One Teenager in Ten- ed. Ann Heron

(Not discussed by the group but written in a personal capacity.)oti10

A collection of short autobiographies by some gay teenagers in the states. Despite the days of liberation and the so-called permissive society, it is quite clear that most of these kids have suffered considerable pain in terms of the loss of friends and the isolation they feel as a result of their sexuality. There seems to have been no progress here since the past two generations. Where there has been progress is in terms of guilt-feelings. The past two generations will have probably had less ostracism because they will have been less honest, indeed less sure, about themselves but they will have faced guilt and self-doubt about their sexuality, assuming themselves to be the only ones in an age when the subject was never mentioned except by comedians in jokes and in condemnatory sermons.

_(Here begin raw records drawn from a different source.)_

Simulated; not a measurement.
{"formula": "CrNiB", "space_group": "C2/m", "property": "electric field gradients and quadrupole couplings", "method": {"name": "r²SCAN", "program": "our DFT code", "known_error": "In our tests on 74 crystals, none a known magnet or with a U, 83 quadrupole couplings lay typically 10% from the measured ones, but small ones can be far off, and in four salts with nearly degenerate d orbitals Fe's Mössbauer splittings were mostly 1.6 to 3 times too large."}, "notes": ["The gradients are for atoms at rest. Vzz is the tensor's principal value of largest size. A coupling is the size of eQVzz/h, for the isotope's tabulated quadrupole moment Q (Stone, IAEA, INDC(NDS)-0833, 2021).", "The gradient at Ni is less sure than the known error says. In our repeats of gradients over 0.3 × 10²¹ V/m² that passed our other checks, our DFT code's and VASP's sizes differed by over a quarter at 17 of 48 sites of Ni and 12 of 44 of Ir, against 4% of all others.", "The gradients are those of the magnetic state, whose order, uneven filling of the orbitals or slight distortion can give a site a gradient or an asymmetry that the structure's symmetry forbids. Where it makes a site's atoms differ, the largest is given. An NQR line leaves out the hyperfine field of that order, which would split it.", "The remaining notes are on the crystal's structure and ground state.", "r²SCAN puts the magnetic metals Cr, Fe and Co too low in energy beside many of their compounds, so one that has been made can seem unstable, most of all where that element is among its competing phases.", "r²SCAN can give a metal moments that are too large, or that the real one lacks, and can choose the wrong order."], "caution": "Some of these results are doubtful; see the notes after them.", "structure": {"cell": {"a": 8.071, "b": 2.996, "c": 5.728, "beta": 126.15}, "sites": [["Cr", "4i", 0.0822, 0, 0.3437], ["Ni", "4i", 0.3163, 0, 0.9053], ["B", "4i", 0.3741, 0, 0.3366]], "relaxed_in": "r²SCAN", "starting_structure": "a calculated one from the Alexandria database"}, "values": {"sites": {"Cr": {"Vzz_1e21_V_per_m2": -1.05, "asymmetry": 0.15, "isotope": "53Cr", "quadrupole_coupling_size_MHz": 3.8, "highest_NQR_line_MHz": 1.91}, "Ni": {"Vzz_1e21_V_per_m2": -1.67, "asymmetry": 0.31, "isotope": "61Ni", "quadrupole_coupling_size_MHz": 6.54, "highest_NQR_line_MHz": 3.32}, "B": {"Vzz_1e21_V_per_m2": 0.17, "asymmetry": 0.83, "Vzz_axis": "along c", "isotope": "11B", "quadrupole_coupling_size_MHz": 0.163, "highest_NQR_line_MHz": 0.09}}}, "ground_state": {"method": "r²SCAN", "program": "our DFT code", "energy_above_hull_meV_per_atom": 31, "magnetic_order": "antiferromagnetic"}, "notes_on_the_results": {"notes": ["By Löwdin's projections, B's p orbital along the axis of Vzz holds 0.97 electrons, and the two across it 0.93 each on average. These counts move charge from anions to cations, so they compare only between sites with like neighbours, and to about 0.03 electron. In our tests an imbalance of under 0.2 electron followed the gradient poorly.", "At Cr and Ni, a coarser mesh of k-points may change the gradient by up to a quarter, or by 0.04 × 10²¹ V/m² where it is small.", "Where the asymmetry is near 1, Vzz's sign and axis say little."]}, "run_times": {"this_property": ["Our DFT code, r²SCAN single point with electric field gradients, 2 runs (6 atoms, spin-polarised): 2.0 min (3,300 k-points) and 3.8 min (7,098 k-points) on 16 vCPUs (AMD EPYC).", "Our DFT code, r²SCAN single point (6 atoms, 1,512 k-points, spin-polarised): 70 s on 16 vCPUs (AMD EPYC).", "Together these used 1.8 vCPU-hours."]}}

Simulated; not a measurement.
{"formula": "LiMoO2(PO4)", "space_group": "P2_1/c", "property": "refractive index and optical absorption", "method": {"name": "r²SCAN by independent particles, moved to HSE06's gap, without excitons, local fields, phonons or spin–orbit coupling", "program": "dft", "known_error": "In our tests on 54 crystals with direct gaps over 1.2 eV, it missed the refractive index measured below the gap by 3% on average, while Abbe numbers were about a quarter too high, and absorption near the edge was often only half the measured."}, "notes": ["The onsets share the error of HSE06's gap. In our tests on 35 oxides of early transition metals to which it gave over 4 eV, HSE06's gap was always wider than the measured one, mostly an edge of absorption, by 1.0 eV on average.", "The remaining notes are on the crystal's structure and ground state.", "In a wide-gap oxide of Ti, V, Nb, Ta, Mo or W, the gap in r²SCAN is typically 0 to 15% below the measured edge of absorption, by our tests."], "values": {"refractive_index_at_long_wavelengths": 1.87, "electronic_permittivity": 3.48, "refractive_index_at_589_nm": 1.91, "refractive_index_at_589_nm_by_polarisation": {"at 20° from a": 1.85, "along b": 1.9, "at 24° from c": 1.99}, "birefringence_at_long_wavelengths": 0.13, "birefringence_at_589_nm": 0.139, "abbe_number": 27, "onset_of_direct_absorption_at_1_per_μm_eV": 4.44, "onset_above_band_gap_eV": 0.11, "onset_of_direct_absorption_at_10_per_μm_eV": 4.94, "direct_absorption_at_589_nm_per_μm": 0, "efficiency_of_an_ideal_solar_cell_0.5_μm_thick_by_direct_absorption_percent": 0.0}, "structure": {"cell": {"a": 6.343, "b": 7.617, "c": 9.323, "beta": 94.7}, "sites": [["Li", "4e", 0.0489, 0.1747, 0.4591], ["Mo", "4e", 0.2379, 0.0339, 0.8037], ["P", "4e", 0.253, 0.047, 0.1645], ["O", "4e", 0.0717, 0.5882, 0.6569], ["O", "4e", 0.159, 0.0048, 0.6231], ["O", "4e", 0.2256, 0.1801, 0.2837], ["O", "4e", 0.2279, 0.6695, 0.3738], ["O", "4e", 0.2648, 0.1404, 0.0202], ["O", "4e", 0.4602, 0.5595, 0.7007]], "relaxed_in": "r²SCAN", "starting_structure": "a measured one from the Crystallography Open Database"}, "ground_state": {"method": "r²SCAN", "program": "dft", "energy_above_hull_meV_per_atom": 0, "magnetic_order": "none"}, "notes_on_the_results": {"notes": ["Every transition is moved up by 1.22 eV, which makes the least direct gap 4.40 eV, as in HSE06. The band gap in HSE06 is 4.33 eV, and without phonons nothing is absorbed between the two.", "The transition across r²SCAN's least direct gap, at Γ, is weak: its Kane energy 2|p|²/m is 0.05 eV, as a mean over polarisations. The first transition at that point whose mean Kane energy is 1 eV or more lies 1.73 eV higher.", "Some polarisation reaches 1 per μm at 4.40 eV, and at 4.51 eV all of them do, a spread of 0.11 eV. The first polarisation lies at 33° from c and the last at 45° from c, 78° apart.", "Up to 11 eV, the mean ε₂, smoothed by 0.1 eV, has peaks of 5.6 at 6.4 eV, 2.4 at 8.4 eV and 3.5 at 9.8 eV."]}, "run_times": {"this_property": ["HSE06 single point with band energies (36 atoms, 12 k-points, bands at 7 k-points): 39 s on 16 vCPUs (AMD EPYC).", "r²SCAN single point with independent-particle optics, 2 runs (36 atoms, 36 k-points): 20 s (1 k-point for the optics, 75 empty bands) and 5.4 min (120 empty bands, k·p interpolation between the k-points) on 16 vCPUs (AMD EPYC).", "Together these used 1.7 vCPU-hours."]}}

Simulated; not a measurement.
{"formula": "LaCu4Sb3", "space_group": "P4/mmm", "property": "Mössbauer parameters", "of": {"nucleus": "121Sb"}, "method": {"name": "r²SCAN", "program": "dft", "known_error": "In our tests its isomer shifts missed 16 measured ones by 0.5 mm/s on average, and its quadrupole couplings missed 83 measured ones of various elements, three of them Sb's, by 10% in the median."}, "notes": ["The parameters are for atoms at rest. Velocities are for the γ ray of 37.13 keV. The coupling is eQVzz, for the ground level's tabulated quadrupole moment Q of −543 mb (Stone, IAEA, INDC(NDS)-0833, 2021). A site's number counts its element's sites in the structure's order.", "The isomer shift is against InSb, from the density at the nucleus by a straight line that is fitted to the measured shifts of 16 sites. In our tests that line put InSb itself at +0.47 mm/s, and not at zero. How well it ranks similar crystals hasn't been tested.", "Spin–orbit coupling is left out, which can move the gradients at and beside Sb. In our tests it moved some heavy elements' by next to nothing, and Bi's in Bi₂Se₃ by over half."], "caution": "Some of these results are doubtful; see the notes after them.", "structure": {"cell": {"a": 4.549, "c": 7.971}, "sites": [["La", "1a", 0, 0, 0], ["Cu", "4i", 0, 0.5, 0.3319], ["Sb", "1b", 0, 0, 0.5], ["Sb", "2h", 0.5, 0.5, 0.1772]], "relaxed_in": "r²SCAN", "starting_structure": "a guess, made by putting other elements into a known structure and scaling its cell"}, "values": {"sites": {"Sb1": {"isomer_shift_mm_per_s": 1.92, "quadrupole_coupling_mm_per_s": -0.42, "Vzz_1e21_V_per_m2": 0.97, "asymmetry": 0, "Vzz_axis": "along c"}, "Sb2": {"isomer_shift_mm_per_s": 1.15, "quadrupole_coupling_mm_per_s": -11.37, "Vzz_1e21_V_per_m2": 25.9, "asymmetry": 0, "Vzz_axis": "along c (towards a neighbouring Sb)"}}, "mean_isomer_shift_mm_per_s": 1.41}, "ground_state": {"method": "r²SCAN", "program": "dft", "energy_above_hull_meV_per_atom": 131, "magnetic_order": "none"}, "notes_on_the_results": {"notes": ["At Sb1, a coarser mesh of k-points changes the quadrupole coupling by 0.04 mm/s.", "By Löwdin's projections, Sb1's valence shell holds 1.67 s and 4.19 p electrons, of which the p orbital along the axis of Vzz holds 1.38 electrons, and the two across it 1.41 each on average; Sb2's valence shell holds 1.62 s and 3.82 p electrons, of which the p orbital along the axis of Vzz holds 1.05 electrons, and the two across it 1.38 each on average. These counts move charge from anions to cations, so they compare only between sites with like neighbours, and to about 0.03 electron. In our tests such counts followed large changes of a gradient, but not always those of about 10%. In a few test crystals an s electron was worth about −19 mm/s of shift, and a p electron +1.", "The remaining notes are on the crystal's structure and ground state.", "Another structure of this formula, one built by analogy with a form of LaCu₄P₃, in space group P4/nmm, lies 30 meV per atom below the crystal."]}, "run_times": {"this_property": ["r²SCAN single point with electric field gradients (8 atoms, 2,268 k-points): 17 s on 16 vCPUs (AMD EPYC).", "r²SCAN single point with electric field gradients (8 atoms, 1,152 k-points): 33 s on 4 vCPUs (AMD EPYC).", "r²SCAN single point (8 atoms, 512 k-points): 22 s on 4 vCPUs (AMD EPYC).", "Together these used 8.2 vCPU-minutes."]}}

Clergy and teachers need to be more clued up on this subject, not least because their employers are amongst the more repressive and they risk trouble if they seriously care pastorally for gay teenagers. Gay teachers and gay clergy are the most vulnerable and yet the most knowledgeable – their role is probably to spread their gospel to ‘straight’ clergy and teachers for the latter to act. Individuals have exercised tremendous pastoral care in the past but society at large is still very prejudiced to the extent that gayness if probably the largest intolerance-area, despite gay people forming society’s biggest minority group after the elderly.